The controversial measure proposed by conservative party Les Républicains was approved last year in the Senate. President Emmanuel Macron’s party, Renaissance, recently put it on the agenda of the National Assembly, the more powerful lower house of parliament, in a bid to adopt it before May 1 this year.
Gabriel Attal, the former prime minister who now leads Macron’s party, has emerged as one of the bill’s most vocal supporters.

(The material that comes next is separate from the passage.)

{"moving_atoms": "Al₆HfC₃H₁₃O₈", "modes_given": "42 of 93", "bands": [{"assignment": "O–H stretch of OH on two Al and Hf", "at": "O124", "modes": 1, "harmonic_per_cm": {"r²SCAN+rVV10": 3710, "rev-vdW-DF2": 3583, "PBEsol": 3582}, "with_anharmonicity_per_cm": 3523, "harmonic_with_D_per_cm": 2697, "normal_intensity_km_per_mol": {"r²SCAN+rVV10": 3.5, "rev-vdW-DF2": 2.0, "PBEsol": 1.7}, "in_plane_intensity_km_per_mol": {"PBEsol": 87}, "bond_Å": {"r²SCAN+rVV10": 0.968, "rev-vdW-DF2": 0.978, "PBEsol": 0.98}, "force_constant_eV_per_Å2": 46.0}, {"assignment": "O–H stretch of hydrogen-bonded OH on two Al and Hf", "at": "O116", "modes": 1, "harmonic_per_cm": {"r²SCAN+rVV10": 3622, "rev-vdW-DF2": 3478, "PBEsol": 3449}, "with_anharmonicity_per_cm": 3427, "harmonic_with_D_per_cm": 2633, "normal_intensity_km_per_mol": {"r²SCAN+rVV10": 1.8, "rev-vdW-DF2": 0.9, "PBEsol": 0.4}, "in_plane_intensity_km_per_mol": {"PBEsol": 270}, "bond_Å": {"r²SCAN+rVV10": 0.973, "rev-vdW-DF2": 0.984, "PBEsol": 0.987}, "force_constant_eV_per_Å2": 43.9, "hydrogen_bond": "2.00 Å from H to O"}, {"assignment": "O–H stretch of hydrogen-bonded OH on two Al", "at": "O123", "modes": 1, "harmonic_per_cm": {"r²SCAN+rVV10": 3454, "rev-vdW-DF2": 3300, "PBEsol": 3203}, "with_anharmonicity_per_cm": 3207, "harmonic_with_D_per_cm": 2518, "normal_intensity_km_per_mol": {"r²SCAN+rVV10": 250, "rev-vdW-DF2": 260, "PBEsol": 330}, "in_plane_intensity_km_per_mol": {"PBEsol": 340}, "bond_Å": {"r²SCAN+rVV10": 0.977, "rev-vdW-DF2": 0.99, "PBEsol": 0.997}, "force_constant_eV_per_Å2": 41.3, "hydrogen_bond": "1.78 Å from H to O"}, {"assignment": "O–H stretch of hydrogen-bonded OH on two Al", "at": "O114", "modes": 1, "harmonic_per_cm": {"r²SCAN+rVV10": 3289, "rev-vdW-DF2": 3147, "PBEsol": 3074}, "with_anharmonicity_per_cm": 3014, "harmonic_with_D_per_cm": 2400, "normal_intensity_km_per_mol": {"r²SCAN+rVV10": 280, "rev-vdW-DF2": 270, "PBEsol":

He launched a baguette-branded online petition and posted a video of him buying bread and flowers in which he complains that “in France, on May 1, a McDonald’s can be open, but an artisanal bakery cannot.”
To speed up the legislative process, a lawmaker from Macron’s party put forward a motion to nominally reject the bill, but in practice it significantly curtails normal parliamentary debate on the measure and sends it straight to a joint committee of lawmakers from both the National Assembly and the Senate tasked with hammering out a compromise text.
Renaissance, Les Républicains and the far-right National Rally all voted in favor of the motion, while left-wing parties voted against it, denouncing the move as a parliamentary coup during the heated limited debate on Friday.
“They don’t defend artisan bakers of our villages, they defend chains, shareholders, dividends,” Socialist parliamentary leader Boris Vallaud said.